Over the last several months, the media has been filled with reports of economists calling for imminent recession. And week after week, I’ve been showing you data on why that is highly unlikely.
The latest data to support our bullish posture is the September jobs report. Nonfarm payrolls increased by 254k, far above the 150k that was expected. While we’ve seen several strong jobs numbers be revised downward months later, there were a few other positive developments in the report.
The unemployment rate came down slightly, and wages were up 4% year-over-year, above the rate of inflation, and the employment numbers from July and August were revised upward by 72k.
Geopolitics remains a concern (more on that below), but I continue to believe any upcoming volatility would represent a buying opportunity for investors. Because the fact is, the labor market and the economy are highly correlated. You cannot have a strong labor market with a weak economy, and vice versa.
Here’s my takeaways from the week.
Geopolitics remains a headwind
Geopolitics is taking center stage once again as tension in the Middle East flares up.
But the real question when it comes to assessing the war’s impact on markets is whether or not the conflict will lead to economic fragmentation.
According to Factset, the economic and military conflicts the world experienced over the last decade had very disproportionate impacts on global equities.
Events characterized by economic fragmentation, such as Brexit and sanctions on Russia, had a 7X bigger impact on equities than military conflicts did, with significantly more volatility.
This is because trade barriers and sanctions are longer-term in nature, and impact all sectors of the economy.
So the biggest risk to the global economy from war in the Middle East is if this conflict results in the extended closure of trade routes in the Red Sea and Persian Gulf. That would have huge global implications. For now, the conflict’s impact on global equities will be limited.
AI is not a bubble…
At least not yet. This great comparison from Visual Capitalist ranks the Mag 7 against the equivalent market leaders of the dot com tech bubble. The Mag 7 are trading at less than half the valuation and have nearly double the profit margins than the tech bubble leaders did.
In other words, this bull market is backed up by improving fundamentals, something I’ve been saying for the last year. Bubble status would require significantly higher valuations than what we’re seeing now.
There’s no chance AI spending slows down, as no one wants to get left out. But at a certain point the rush to adopt this technology will need to start delivering more consistent ROI. So that’s something I’ll be watching for very closely. Because more hype without profits to back it up could very well lead us to bubble territory.

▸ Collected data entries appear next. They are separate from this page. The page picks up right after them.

The numbers that follow are not calculations or measurements: all are machine-learned estimates of what the specified method would give. Some random noise has been added.

For the incremental interstitial binding energy of the Cu_i defect added to a cluster of four As substituted next to a vacancy in germanium (Ge) (remark: all defects neutral), surrogate HSE yields 2.93 eV.
Checked the surrogate HSE binding energy Eb (neutral defects, positive means attraction) for Mo_In–Al_i in cubic indium sesquioxide and got -1.7 eV.
The surrogate HSE data give the complex binding energy (positive if bound) for neutral defects for the Ti-W pair (Ti_i–W_In) in InP as 1.2 eV.
Here the binding energy (positive if they attract) (between neutral defects) for Co on Ge's site next to interstitial Zr in zinc-blende SiGe (F-43m, an ordered alloy) is given by surrogate HSE as 2.6 eV.
Method: surrogate r²SCAN; property: bulk-to-interface transfer energy (dopant energy at the best interface site minus that in the semiconductor); structure: interstitial lithium at the junction of Yb and Si(110) (remark: an idealized interface); value: -0.76 eV.
The surrogate HSE result for the defect-pair binding energy (all species neutral, positive for attraction) of the nearest-neighbour pair of an added palladium atom on top of the layer and a single hafnium atom replacing Mo in 1L-MoSe2 is 2.2 eV.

Impact of easing cycles on global equities
The benefits of central bank easing cycles are obvious, so I’m not going to get into the details here. What’s important is that two-thirds of the world’s central banks are now easing financial conditions.
Historically when more than half the central banks are easing, global equities averaged gains of 8.47% per year.

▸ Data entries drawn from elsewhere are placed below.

These calculated values have been blurred a little, so none is exact.

Based on approximate r²SCAN+rVV10, the work of separation for the hexagonal Co(0001)/hexagonal WS2(0001) interface (remark: this method failed a lab check: work of separation) is estimated at about 0.96 J/m².
We consider the γ′-Cu3Al(001)/tetragonal K2PdCl4(111) interface (remark: this method failed a lab check: work of separation), for which the approximate r²SCAN+rVV10 work of separation is about 1.12 J/m².
For the hexagonal LaCu2(10-11)/tetragonal SrNb4O6(001) interface, the work of separation at the approximate r²SCAN+rVV10 level of theory is 2.04 J/m².
[approximate r²SCAN+rVV10] The work of separation for the rhombohedral Ba2NF(10-14)/cubic ScF3(100) interface is 1.65 J/m².
Modelling Fddd TiGe2(111) on I4/mmm Ba2ZrS4(001) (remark: this method failed a lab check: work of separation) with approximate r²SCAN+rVV10, one finds that the work of separation is 0.22 J/m².
The approximate r²SCAN+rVV10 functional places the work of separation for the Co(0001)–niobium monoxide-type NbO(110) interface (remark: this method failed its lab check) at 3.0 J/m².
We consider P63/mmc BN(0001) on R-3m RbSmS2(0001), for which the approximate r²SCAN+rVV10 work of separation is 0.13 J/m².
This section concerns the orthorhombic BaPd(010)/tetragonal MgF2(100) interface (remark: this method failed a lab check: work of separation), whose work of separation in approximate r²SCAN+rVV10 is 0.5 J/m².
Note on the tetragonal Ba2OTe(001)/thortveitite-type In2Si2O7(110) interface: work of separation with approximate r²SCAN+rVV10 is 0.6 J/m².
The value we adopt for the approximate r²SCAN+rVV10 work of separation of the tetragonal PaAs2(101)/monoclinic Lu2SiO5(11-1) interface (remark: this method failed a lab check: work of separation) is about 1.3 J/m².
Note on the In(101)–α-MoB-type WB(112) interface: work of separation with approximate r²SCAN+rVV10 is about 1.7 J/m².
The approximate r²SCAN+rVV10 functional places the work of separation for the orthorhombic PtO2(010)/zinc-blende AlSb(110) interface at about 4.0 J/m².
When the cubic YPd3(111)/MAX-phase Ti2AlN(0001) interface is treated with approximate r²SCAN+rVV10, the work of separation is 4.31 J/m².
In approximate r²SCAN+rVV10, the work of separation associated with the tetragonal MgAs4(100)/tetragonal Ga2AsP(112) [zincblende (110)] interface is about 1.13 J/m².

Investor enthusiasm remains low
Despite both improving fundamentals and easing financial conditions, investor enthusiasm remains relatively low.
I’ve said it before and I’ll say it again: this is one of the most hated bull markets in recent memory. And it’s good news for the bulls, as markets almost never top on pessimism.

Small cap election year seasonality
Let’s now take a look at seasonality for the companies we focus on. The pullback we’ve seen in the Russell 2000 since mid-September is normal for an election year.
Remember, small caps are far more sensitive to domestic policy than large caps, so it’s natural for uncertainty around an election to depress stock prices. But once that uncertainty is removed, the outlook for small caps becomes much more favorable.
I don’t know about you, but I’ll be using this pullback as an opportunity to find companies that can deliver on their commitments regardless of the outcome on November 5th.

Stock Ratings
Every month we highlight some of the top small company stocks outperforming the market. We update buy/sell ratings on previously profiled companies weekly. See the How-To Guide for a complete summary of buy/sell criteria, portfolio management rules, and terms of service.
I changed the rating on HRTG to Hold. The stock has been under pressure for a month, after rallying strongly in August. Price support is closer to $11, and I’d like to see the stock stabilize a bit before changing it back to Buy.